But a recent poll from the Polarization Research Lab shows those same lefties making a sudden and striking turn. At the start of 2024, liberals and conservatives were nearly identical in their lukewarm support for unrestricted trade—about 20 percent each in favor. Following President Donald Trump's electoral win and renewed protectionist rhetoric, liberal support has more than doubled to over 40 percent.

Some analysts see this as classic negative partisanship: Democrats embracing
trade mostly because Trump doesn't. Others—such as the lab's director, Sean Westwood—argue the shift is pragmatic rather than tribal: an economic reaction to market instability and broader uncertainty, not just a red vs. blue reflex. Either way, the political winds around trade are blowing harder than ever, and not always with reasoned consistency.

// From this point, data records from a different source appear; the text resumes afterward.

O 1.23 3.905 15.497
O -1.275 4.135 15.505
O 3.758 4.144 15.492
O 1.225 9.216 15.497
Hf -0.029 2.535 16.504
Zr -2.542 5.515 16.511
Zr 2.495 5.505 16.508
Hf -0.027 7.836 16.5
O -0.723 0.779 17.523
O 1.777 2.011 17.496
O -0.729 6.082 17.527
O 1.778 7.317 17.495
O -0.727 3.429 18.197
O -3.254 4.665 18.222
O 1.777 4.664 18.223
O -0.73 8.734 18.191
Zr -2.544 2.858 19.211
Zr 2.489 2.859 19.212
Hf -0.028 5.183 19.22
Hf -0.028 10.486 19.218
O -1.277 1.483 20.223
O -3.808 6.562 20.223
O 1.225 6.561 20.224
O -1.277 6.788 20.225
O 1.225 3.909 20.589
O -1.277 4.136 20.588
O 3.755 4.136 20.586
O 1.224 9.212 20.588
Hf -0.031 2.532 21.594
Zr -2.546 5.51 21.601
Zr 2.487 5.509 21.601
Hf -0.031 7.836 21.594
O -0.74 0.784 22.623
O 1.765 2.007 22.597
O -0.74 6.087 22.624
O 1.766 7.31 22.596
O -0.735 3.433 23.281
O -3.262 4.66 23.308
O 1.771 4.66 23.308
O -0.735 8.736 23.281
Zr -2.538 2.853 24.302
Zr 2.495 2.853 24.302
Hf -0.023 5.188 24.308
Hf -0.023 10.492 24.308
O -1.275 1.499 25.336
O -3.807 6.543 25.338
O 1.225 6.543 25.338
O -1.275 6.803 25.337
O 1.229 3.885 25.671
O -1.273 4.16 25.668
O 3.759 4.16 25.668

In the same breath, Americans have told Harvard CAPS/Harris pollsters that they love free trade (84 percent support it!) and also that they think tariffs are necessary to protect U.S. jobs (66 percent agree). This cognitive dissonance is often rationalized by imagining tariffs as a clever bit of short-term gamesmanship—leverage to force other countries, particularly China, to lower their barriers. But Trump didn't run on a strategic, time-
limited tariff plan; he ran on permanent economic nationalism. Despite the populist bluster, the same poll finds only 45 percent of Americans actually approve of his tariff agenda and just 41 percent back his inflation record.

While tariffs may not look ruinous in the macro—imports amount to only about 11 percent of American GDP—their ripple effects are real, jacking up domestic prices and scrambling supply chains in ways that make the economy feel chaotic even when the top-line numbers don't scream crisis yet.

This isn't the first time Americans have professed support for free trade while simultaneously endorsing protectionist measures. A 2024 Cato Institute/YouGov survey conducted while Joe Biden was still president highlighted this contradiction: While 63 percent of respondents favored increasing trade with other nations, a significant portion also supported tariffs on specific products, such as blue jeans, to boost domestic production. Yet this support waned when potential price increases were introduced into the poll questions: If the tariffs brought a $10 price hike, 66 percent were opposed. While the public may appreciate the abstract benefits of free trade, their support may be contingent on immediate economic impacts, particularly price sensitivity.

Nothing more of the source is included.